UBS hedge fund unit Dillon Read's closure late Tuesday is rumored to be the result of losses taken on poorly calculated derivative trades. The 2001 and 2002 positions which caused "idiosyncratic risk" for Dillon Read and its ultimate demise were rumored to be long bets on the subprime sector, sources said.

 

Dillon Read's failure -- which is expected to cost UBS roughly $300 million -- was taken as not only an embarrassment for UBS, but as a sign of things to come as investment banks shave off costly subprime mortgage exposure. The closure also stirred speculation of impending doom for hedge funds caught on the wrong side of the subprime sector, resulting in losses comparable to the legendary 1998 Long Term Capital Management blow-up.

 

Dillon Read, run by John Costas, was closed following a $124 million loss. The fund was established in June 2005 and managed $1.5 billion in an outside fixed-income fund and $3 billion of UBS money.
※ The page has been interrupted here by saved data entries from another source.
Simulation summary

Q: What does r2SCAN+rVV10 give for Mo_Zr in free-standing monolayer 1T-ZrS2 (remark: such values missed their lab check)?
A: The (0/-1) acceptor level above the valence band is 0.82 eV, the (0/-1) acceptor level below the conduction band is 0.72 eV and the vacuum-aligned ε(0/-1) is -5.98 eV.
Computed values

Formula; System; Functional; Remark; Result
5-cation-layer unsupported (101) slab of polar Pmn2_1 HfO2; bare slab, face polarity assigned from the unrelaxed cut, indices in the 3.4 × 5.1 × 3.8 Å basis; PBEsol on r²SCAN+rVV10 geometries; "not checked against measurements; the film left that phase as it relaxed, and what it became depends on the search"; "excess energy per surface area (mean of both faces, relative to the crystal) 1.425 J/m²; energy relative to the bulk monoclinic (P21/c) phase 580.0 meV per cation; vacuum level at the polarization's positive face minus that at its negative face -0.04 eV"
t-ZrO2 (001) slab in vacuum (P42/nmc, 6 cation layers); Miller indices referred to a 3.6 × 3.6 × 5.2 Å cell, 1 NH3 adsorbed per 26 Å² surface cell on each side; HSE06 on r²SCAN+rVV10 geometries; "not checked against measurements; the film left that phase as it relaxed, and what it became depends on the search"; "excess energy per surface area (mean of both faces, relative to the crystal and free NH3 at 0 K) 0.722 J/m²; energy relative to the bulk monoclinic (P21/c) phase and free NH3 at 0 K 289.4 meV per cation; energy change from the bare film (per NH3 taken up, negative if favorable) -0.889 eV"
unsupported (001) nanosheet comprising 6 cationic layers of orthorhombic Pca21-Hf0.5Zr0.5O2; polar axis c, Hf and Zr in alternate planes, at +1.5% biaxial strain, bare, faces named by its polarization as cut; LDA on r²SCAN+rVV10 geometries; "not checked against measurements; the film left that phase as it relaxed, and what it became depends on the search"; "excess energy per surface area (mean of both faces, relative to the equally strained crystal) 1.617 J/m²; energy relative to the bulk monoclinic (P21/c) phase without strain 547.5 meV per cation; vacuum level at the polarization's positive face minus that at its negative face 0.00 eV"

Calculated properties

1. 10H-SiC in P3m1: Tersoff (force field) atomic volume 10.4 Å³ per atom [experiment: volume = 10.34 Å³/atom (diffraction)]
2. NaCl-type CsI: r²SCANh calculated minimum vertical band gap 4.999 eV [experiment: CsI (Pm-3m): band gap = 6.2 eV]
3. MgZr$_3$Ir$_2$NiAl$_2$ in Amm2, orthorhombic: r²SCAN+SOC atomic volume 17.2 Å³ per atom
4. GeSiC in P3m1, trigonal, under an applied pressure of 1.5 GPa: r2SCAN meta-GGA atomic volume 13.8 Å³ per atom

{"compound": "amorphous InGaZnO4 with a low mass density of 4.75 g cm⁻³", "system": "Zn atom (bonded to 4 O; 3.91 Å from the defect) at an O vacancy (charge 0; the missing O was bonded to 1 In and 2 Ga; nearest metals Ga at 1.5 Å, In at 1.9 Å, Ga at 2.7 Å, Zn at 3.2 Å and Zn at 3.3 Å)", "method": "HSE06 on r²SCAN geometries", "remark": "such values missed their lab check; a learned potential made the glass", "QCC C_Q for Zn-67 [MHz]": 22.3}
{"compound": "Hf3 Te2", "space_group": "No. 139", "system": "r2SCAN structure", "method": "r2SCAN meta-GGA", "remark": "without dispersion, so weakly bound layers or chains may lie too far apart", "ρ₀λ product along a (constant mean free path approximation) [×10⁻¹⁶ Ω m²]": 19.0, "ρ₀λ product along c (constant mean free path approximation) [×10⁻¹⁶ Ω m²]": 278, "ρλ product (constant mean free path, from the direction-averaged conductivity) [×10⁻¹⁶ Ω m²]": 27.6}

DFT results

With DFT-PBEsol, we obtain for the (11-20) surface of CsZnAs (space group P-6m2) (8.4 Å film) a theoretical energy gap of 1.24 eV.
A Ga atom (bonded to 4 O; 3.33 Å from the defect) at interstitial H (charge -1; as H on metal; nearest metals Ga at 1.5 Å, Ga at 2.5 Å, Zn at 2.8 Å, Ga at 3.3 Å and Ga at 3.4 Å) in low-density a-InGaZnO₄ (ρ = 5.53 g/cm³) was studied in DFT-r2SCAN (remark: not checked against measurements; a learned potential made the glass; usually not the lowest form at this charge; includes a lasting rearrangement of the glass; without the cell's charged background, about 0.2 eV higher per unit of positive charge; with the core hole its sign may differ), where its initial-state Ga 1s binding energy relative to the average for gallium in the defect-free film equals -0.05 eV and its initial-state chemical shift of the Ga 1s XPS binding energy from the same atom's defect-free value equals -0.02 eV. Within HSE06-D3(BJ)//r²SCAN+rVV10, the reaction Mo(CO)6 → Mo(CO)5* + CO at a full inhibitor layer of benzotriazole (bound by benzotriazole + OH* → C6H4N3* + H2O; 2.1 per nm²), less one molecule per cell, on amorphous SiO2 with 4.1 OH per nm² (1.45 nm² cell) (remark: not checked against measurements; one patch of a glass that a learned potential made; the reference layer relaxed to a lower form; the slab has a lower form) is found to have a TS energy relative to separated reactants of 0.70 eV, an activation barrier from the adsorbed state of 1.36 eV, an inhibitor-induced shift in transition-state energy (inhibited minus uninhibited surface, each at its best site) of 0.45 eV, a final-state energy with products adsorbed, relative to reactants at infinite separation of 0.08 eV and an energy of the separated products relative to the separated reactants of 0.37 eV.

First-principles data

Calculations on Ba2NiNbO6 (space group R-3m, no. 166) (temperature: 1600) with PET-OMat yield a mean CLTE, 300 K to 1600 K (MD, universal potential) of 21.6 10⁻⁶/K and a max-to-min spread Δα of the unit-cell axial expansivities between 300 and 1600 K in MD simulations using a universal potential of 3.3 10⁻⁶/K.
Calculations on BaMo2O4 (space group P21/m) (temperature: 1600) with PET-OMat yield a mean CLTE, 300 K to 1600 K (MD, universal potential) of 11.8 10⁻⁶/K and a max-to-min spread Δα of the unit-cell axial expansivities between 300 and 1600 K in MD simulations using a universal potential of 8.4 10⁻⁶/K.
With PET-MAD, we obtain for TiVB3 (space group Pmma, no. 51) (temperature: 1600) a mean CLTE, 300 K to 1600 K (MD, universal potential) of 9.5 10⁻⁶/K and a max-to-min spread Δα of the unit-cell axial expansivities between 300 and 1600 K in MD simulations using a universal potential of 3.0 10⁻⁶/K.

Simulation summary

amorphous phase of InGaZnO4 (3 K/ps quench), Ga atom (neighbours O at 1.81, 1.85 and 1.88 Å; nearest metal Ga at 2.55 Å; 1.89 Å from the defect) with the most spin in its sphere at an O vacancy (charge +1; the missing O was bonded to 3 Ga; nearest metals Ga at 1.9 Å, Ga at 1.9 Å, Ga at 2.2 Å, Ga at 2.9 Å and Zn at 3.4 Å) by HSE06 on r²SCAN geometries (remark: not checked against measurements; a learned potential made the glass; this method's Ga and In couplings were 30 to 70% too small in two measured radicals; the isotropic part lacks core polarization; this form is never the stable one in HSE06) → isotropic hyperfine coupling a_iso of gallium-69 1422 MHz, smallest-magnitude principal value of the ⁶⁹Ga hyperfine tensor 1335 MHz, intermediate-magnitude principal value of the ⁶⁹Ga hyperfine tensor 1339 MHz, ⁶⁹Ga hyperfine coupling A_zz (largest-magnitude principal value) 1590 MHz
amorphous Ga-Zn oxide (Ga:Zn = 5:1), Ga atom (neighbours O at 1.81, 1.82, 1.84 and 1.92 Å; nearest metal Ga at 2.95 Å; 2.69 Å from the defect) at an O vacancy holding two H (charge +1; as unbonded H and H on metal; the missing O was bonded to 3 Ga; nearest metals Ga at 1.7 Å, Ga at 2.1 Å, Ga at 2.5 Å, Ga at 3.0 Å and Ga at 3.4 Å) by HSE06 on r²SCAN geometries (remark: a learned potential made the glass; this method's Ga and In couplings were 30 to 70% too small in two measured radicals; the isotropic part lacks core polarization; this form is never the stable one in HSE06) → isotropic hyperfine coupling a_iso of gallium-69 -32.6 MHz, smallest-magnitude principal value of the ⁶⁹Ga hyperfine tensor -31.8 MHz, intermediate-magnitude principal value of the ⁶⁹Ga hyperfine tensor -32.7 MHz, ⁶⁹Ga hyperfine coupling A_zz (largest-magnitude principal value) -33.2 MHz
Ga2O3 in the amorphous state, Ga atom (neighbours O at 1.83, 1.85 and 1.93 Å; nearest metal Ga at 3.07 Å; 1.91 Å from the defect) with the most spin in its sphere at an O vacancy (charge +1; the missing O was bonded to 3 Ga; nearest metals Ga at 1.9 Å, Ga at 2.3 Å, Ga at 2.5 Å, Ga at 2.7 Å and Ga at 2.9 Å) by HSE06 on r²SCAN geometries (remark: not checked against measurements; a learned potential made the glass; the structure isn't a minimum in HSE06; this method's Ga and In couplings were 30 to 70% too small in two measured radicals; the isotropic part lacks core polarization; this form is never the stable one in HSE06) → isotropic hyperfine coupling a_iso of gallium-69 2915 MHz, smallest-magnitude principal value of the ⁶⁹Ga hyperfine tensor 2844 MHz, intermediate-magnitude principal value of the ⁶⁹Ga hyperfine tensor 2845 MHz, ⁶⁹Ga hyperfine coupling A_zz (largest-magnitude principal value) 3056 MHz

{"compound": "WS2", "space_group": "P63/mmc", "system": "-1% uniaxial strain along [11-20]", "method": "PBE+D3(BJ)", "lowest optical phonon frequency at Γ (imaginary shown as negative) [cm⁻¹]": 29.26}
{"compound": "fluorite-type cobalt disilicide", "space_group": "Fm-3m", "method": "GGA-PBE", "lowest optical phonon frequency at Γ (imaginary shown as negative) [cm⁻¹]": 324.6}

The 2001 and 2002 positions rumored to have cost Dillon Read the most were inherited from a previously existing UBS portfolio.

 

Aside from the inherited positions, the fund had a rough time getting off the ground due to regulatory issues and difficulty raising outside capital, sources said. The fund opened in June 2005 but did not begin trading until the following year.

 

Ken Karl, Dillon Read's chief financial officer, left the fund in March. Costas will stay on as a senior advisor to the bank's executive board, according to UBS. Dillon Read's assets will be folded into UBS. The hedge fund unit has roughly 250 employees in New York, London, Singapore and Tokyo.